OK, so we covered how to optimise your pages for specific keywords in the previous on-page SEO article. In this second in the series ‘SEO Made Simple’ we look at off-site SEO factors. This means the SEO activities we can take on the wider web and not on our website.
The main element of off-site SEO is links back to your website. These are links from other websites that when clicked open up a page on your website.
There are plenty of places that you can get links back (called backlinks) to your website but, before you go mad and start building links everywhere, it’s worth stopping to think about the following phrase:
Link quality is far more important than link quantity.
Now, let me clarify what that means. Hundreds of low quality backlinks to your site won’t be worth as much as a small number from relevant and well-ranked websites.
So how do we check if a website is well ranked or relevant? The simple is answer is to look at the Google Page Rank (PR), which is a scale from 0 to 10. The easiest way to do this is to download and install the free Google Toolbar for your browser. From there you can switch on the page rank feature which gives you a little box in the toolbar.
When that’s done you can see the page rank for each website page you visit. The main thing about links is that the higher the page rank of the linking website the better.
The Google page rank goes up by a factor of ten.

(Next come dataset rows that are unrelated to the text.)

Calculated properties

r²SCAN + spin-orbit coupling run on rhombohedral Bi (space group R-3m), electrons (remark: The undoped crystal's own electrons and holes change the coefficient by 10 μV/K or more up to 10¹⁹ per cm³ at 300 K, up to 10¹⁹ at 600 K and up to 10²⁰ at 900 K, and the second set's often at heavier doping and lower temperature too. Those values hang on the overlap, and on giving electrons and holes the same relaxation time. r2SCAN can close a real gap. HSE06 gives these bands no gap) finished: S (600 K, doping 1e+18 cm⁻³) = -36 uV/K, S (600 K, doping 1e+19 cm⁻³) = -56 uV/K, S (600 K, doping 1e+20 cm⁻³) = -86 uV/K, S (600 K, doping 1e+21 cm⁻³) = -93 uV/K
r²SCAN + spin-orbit coupling run on AlZr₃C₂ MAX phase (space group P6₃/mmc) (remark: The undoped crystal's own electrons and holes change the coefficient by 10 μV/K or more up to 10²¹ per cm³ at 300 K, up to 10²¹ at 600 K and up to 10²¹ at 900 K, and the second set's often at heavier doping and lower temperature too. Those values hang on the overlap, and on giving electrons and holes the same relaxation time. r2SCAN can close a real gap. HSE06 gives these bands no gap) finished: equilibrium electron-hole pair density of the undoped crystal at room temperature = 6.3e+21 cm^-3, equilibrium electron-hole pair density of the undoped crystal at 600 K = 6.3e+21 cm^-3, equilibrium electron-hole pair density of the undoped crystal at 900 K = 6.3e+21 cm^-3
r²SCAN run on Ga₆La₄O₁₅ (space group Ima2) finished: C44 = 66.5 GPa, C55 = 36.5 GPa, C66 = 38.1 GPa
r²SCAN run on Al₆Sr₄O₁₂Te sodalite finished: maximum thickness-shear electromechanical coupling coefficient k² = 1.5 %, maximum e31,f = 0.24 C m⁻², max. energy harvesting FoM = 0.8 GPa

Calculated properties

crystal; symmetry; method; V/N [Å^3/atom]; experiment
rhombohedral InAlO3; R-3c, #167; SevenNet-l3i5 (machine-learned potential); 10.3; -
tetragonal AgInTe2; I-42d, #122; PET-MAD-S 1.6 (machine-learned potential); 34.0; volume = 33.02 Å³/atom (diffraction)
monoclinic PdSeO3; P21/m, #11; LDA; 13.6; volume = 15.14 Å³/atom (193 K, diffraction)
monoclinic Y3Sc2InN6; Cm, #8; PET-MAD-S 1.6 (machine-learned potential); 13.2; -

{"compound": "KCl", "space_group": "Cmcm", "method": "HSE06+D3", "net spin moment [μB per atom]": 0.00}
{"compound": "Tm₃Ru₂Ge₃", "space_group": "Cmcm", "method": "r2SCAN", "remark": "4f moments left out", "net spin moment [μB per atom]": 0.00}
{"compound": "NiPtSi4", "space_group": "P4/mmm", "method": "r2SCAN", "net spin moment [μB per atom]": 0.00}
{"compound": "orthorhombic PrCrO₃", "method": "r2SCAN+U", "remark": "4f moments left out", "net spin moment [μB per atom]": 0.00}
{"compound": "Bi24Cu7FeO48", "space_group": "C2", "method": "r2SCAN+U", "remark": "the magnetic order is undecided", "net spin moment [μB per atom]": 0.04}
{"compound": "LiHTeO₄", "space_group": "Pc", "method": "r2SCAN+D4", "net spin moment [μB per atom]": 0.00}
{"compound": "Al4SbAs3", "space_group": "I-42m", "method": "r2SCAN+rVV10", "net spin moment [μB per atom]": 0.00}
{"compound": "TiRu₄Ga₅", "space_group": "P4/nmm", "method": "r2SCAN", "net spin moment [μB per atom]": 0.00}
{"compound": "V₂W₇N₁₀", "space_group": "P4/mbm", "method": "r2SCAN", "net spin moment [μB per atom]": 0.00}
{"compound": "Zn₂PCl", "space_group": "P3̄m1", "method": "HSE06", "net spin moment [μB per atom]": 0.00}
{"compound": "NaHf₄Nb₆Sn₄C₈", "space_group": "P2/m", "method": "r2SCAN", "net spin moment [μB per atom]": 0.00}
{"compound": "Mg₆FeRh₃B₂₀", "space_group": "Pm", "method": "r2SCAN", "net spin moment [μB per atom]": 0.11}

* V3Ir4Al8 [Pm-3m, cubic], v_V (q = 0), 30-atom cell: PBEsol+DMFT maximum dynamically screened moment of a d shell in the paramagnetic state 2.507 μB, maximum instantaneous local moment of a d shell 2.902 μB
* Fe2Pt2PdNi3 [P4mm, tetragonal], V_Fe (q = 0) (next to 4 Ni, 4 Pd and 4 Pt), 32-atom cell: PBEsol average outward relaxation of the first-neighbor shell around the defect 0.002 Å, maximum displacement of a host atom from its unrelaxed position 0.033 Å
* RuRh3 [I4/mmm]: PET-OMat-S (machine-learned potential) (remark: without LO-TO splitting) highest phonon wavenumber at q = 0 (without LO–TO splitting) 200 cm⁻¹
* Sc4RhPd3 [P4/mmm, tetragonal]: PBEsol B_0 130 GPa
* Ag2Cu3In [Cm, monoclinic], (010) surface, 4.6 Å film: optB88-vdW average DOS within approximately ±0.2 eV of the Fermi level 0.311 states/eV per atom
* Rb2OsF2Br4 [C2/m, monoclinic], Ta_Os, 1 in 4: LDA+U (remark: doubtful: the moment doesn't fit the electron count, so bands are partly filled on this k-mesh) total spin moment m_s of the cell 6.134 μB, maximum atom-resolved spin moment 1.330 μB
* HfRhPtIn [I-4m2], (100) surface, 4.2 Å film: v2-sregTM computed band-gap energy 0.00 eV
* Bi4Si3O12 [I-43d, cubic], Be_Si, 1 in 6: r²SCAN total spin moment m_s of the cell 2 μB, maximum atom-resolved spin moment 0.147 μB
* PdAuCu2In4Sn8 [C2/m]: MS-B86bl (remark: doubtful: it includes the strain energy of another functional's geometry) ΔE_f -0.04 eV atom⁻¹
* ZrNbRu2 [P4/mmm, tetragonal], Hf_Zr, 1 in 8: BEEF-vdW (remark: doubtful: it includes the strain energy of another functional's geometry) substitutional energy -0.28 eV
* Sc2Cr2CSi2 [C2/m]: HSE06 average DOS within approximately ±0.2 eV of the Fermi level 0.197 states/eV per atom
* LiLuTe2 [R-3m, rhombohedral]: r2SCAN+SOC (remark: doubtful: it includes the strain energy of another functional's geometry) ΔE_f -1.45 eV atom⁻¹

| crystal | space group | case | method | remark | result |
|---|---|---|---|---|---|
| Ga1 In7 P5 Sb3 | R3m | +0.75% (0001) biaxial strain | r2SCAN | - | energy relative to the unstrained cell 1.207 meV/atom; mean in-plane stress, positive in tension 0.895 GPa |
| Nb3MoRu2 | P4/mmm | +1.5% uniaxial strain along [001], other dimensions held | PBEsol | - | energy relative to the unstrained cell 3.647 meV/atom; uniaxial stress, positive in tension 5.628 GPa |
| Au2 In2 Sb1 | P$\bar{3}$m1 | +1% (0001) biaxial strain | SevenNet-0 (machine-learned potential) | - | energy relative to the unstrained cell 0.655 meV/atom; mean in-plane stress, positive in tension 0.401 GPa |
| Cd3 Mg1 S2 Se2 | Cmmm | -0.5% uniaxial strain parallel to [010] | r2SCAN | - | energy relative to the unstrained cell 0.212 meV/atom; uniaxial stress, positive in tension -0.532 GPa |
| Pb3CdSeTe3 | Cm | +3% biaxial strain in the (001) plane | PET-OMat-S (machine-learned potential) | - | energy relative to the unstrained cell 12.62 meV/atom; mean in-plane stress, positive in tension 0.782 GPa |
| Mn2Co21B6 | Fm-3m | +1.5% biaxial strain in the (001) plane, other dimensions held | r2SCAN | doubtful | energy relative to the unstrained cell 6.220 meV/atom; mean in-plane stress, positive in tension 6.787 GPa |
| Cl2 H1 Na1 | Pnnm | [010] axis strained by +4.5%, remaining dimensions unchanged | SevenNet-l3i5 (machine-learned potential) | - | energy relative to the unstrained cell 2.838 meV/atom; uniaxial stress, positive in tension 0.876 GPa |
| In1 Pt2 Y2 | P4/mbm | +3% equibiaxial strain in (001), other strain components zero | HSE06 | - | energy relative to the unstrained cell 27.39 meV/atom; mean in-plane stress, positive in tension 6.190 GPa |
| Cu2ZnSiS4 | Pc | -3% biaxial strain in the (001) plane | MACE-MPA-0 (machine-learned potential) | - | energy relative to the unstrained cell 13.80 meV/atom; mean in-plane stress, positive in tension -3.956 GPa |
| Co1 V1 | Pm$\bar{3}$m | +0.5% uniaxial strain parallel to [110] | CHGNet 0.3.0 (machine-learned potential) | - | energy relative to the unstrained cell -0.473 meV/atom; uniaxial stress, positive in tension -1.595 GPa |
| Pt3In2 | P63/mmc | -1% uniaxial strain along [1-100] | PET-OMat-S (machine-learned potential) | - | energy relative to the unstrained cell 1.077 meV/atom; uniaxial stress, positive in tension -1.779 GPa |
| As3 Ga8 Sb5 | P3m1 | +1.5% shear deformation between [11$\bar{2}$0] and [1$\bar{1}$00] | SevenNet-0 (machine-learned potential) | - | energy relative to the unstrained cell 0.341 meV/atom; shear stress 0.264 GPa |
| KC2N2I | C2/m | +2% uniaxial strain along [010] | PBEsol | - | energy relative to the unstrained cell 0.189 meV/atom; uniaxial stress, positive in tension 0.153 GPa |
| stannite Cu$_2$CdSnSe$_4$ | - | -1% uniaxial strain parallel to [100] | r2SCAN | - | energy relative to the unstrained cell 0.273 meV/atom; uniaxial stress, positive in tension -0.341 GPa |
| Be1 Cu4 Ge2 Se6 Te2 Zn1 | Pm | +0.8% (001) biaxial strain | r2SCAN | - | energy relative to the unstrained cell 1.077 meV/atom; mean in-plane stress, positive in tension 1.028 GPa |
| Cr2 K1 O8 Rb1 Sr1 | R3m | +1.5% (0001) biaxial strain | SevenNet-0 (machine-learned potential) | - | energy relative to the unstrained cell 1.325 meV/atom; mean in-plane stress, positive in tension 0.848 GPa |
Q: What does HSE12s give for SrHgF₄ (P4/mmm) (on the lattice of CaHgF4)?
A: The onset of strong absorption (10 per μm) is 6.561 eV, the reflectance at 589 nm is 4.852 %, the refractive index at 589 nm is 1.565, the extinction coefficient at 589 nm is 0.000, the refractive index at 193 nm is 1.872 and the extinction coefficient at 193 nm is 0.089.

Q: What does PBEsol on HSE06 bands+SOC give for silicon phosphide (R3̄m) (+1% biaxial strain in the (0001) plane)?
A: The electron mobility at 300 K (mean over directions) is 213.8 cm²/(V s) and the electron mobility at 300 K (in the strained plane, on average) is 279.1 cm²/(V s).

Q: What does SevenNet-0 (machine-learned potential) give for NaBaAgSnSe4 (I-4)?
A: The formation energy is -1.0 eV/atom.

Task: estimate the SevenNet-0 (machine-learned potential) result for NiCuIn₄ (P4/mmm).
Answer: formation energy -0.1 eV/atom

A page rank of 1 is ten times more important than 0 and 2 is ten times more important than1. So, to do the maths, you’d need 100 links from a 0 website for each 2 website and so on. It’s a bit more complex than that but in reality but that’s about the gist of it. Either way, you should aim for well ranked sites.
Something else to take into account is the content of the site linking back to you. Always try and get links from sites that have content around your subject. So, if your website is about antique teapots, try and get links from other well ranked sites about teapots.
A quick and easy way to find relevant and well-ranked sites is to simply put the search terms you’re interested in, such as ‘antique teapots’, into a search engine and examine what comes up. You can click on the first few pages and see what their page rank is on the Google Toolbar.
Another useful feature of the Google Toolbar is that when you click on the little down arrow next to the page rank there’s an option called ‘backward links’. Clicking on this will give you a list of websites that link to the site you’ve been looking at. This means that if your competitors are ranking well, you can take a look at where their links are coming from and try and get similar links back to your website. Again, always try and get links from quality sites rather than just any old links.
There are loads of different places you can get links back to your website but the key is to build up links consistently over a period of time. You should also try and keep a record of links that you build to track your progress.
Here’s a brief list of the common places to get links
Free blogs (blogger, wordpress, squidoo)
Social networking (Facebook, LinkedIn)
Online press releases
Social Bookmarks (Digg, Stumbleupon)
Website directories (dmoz, Yahoo)
Video marketing (Youtube)
And finally: link building takes time and should be a part of your long-term website marketing strategy. You probably wouldn’t be able to sit for hours on end each day just building links. Our rule of thumb is to get a minimum of 10 quality links, from a variety of sources, each week.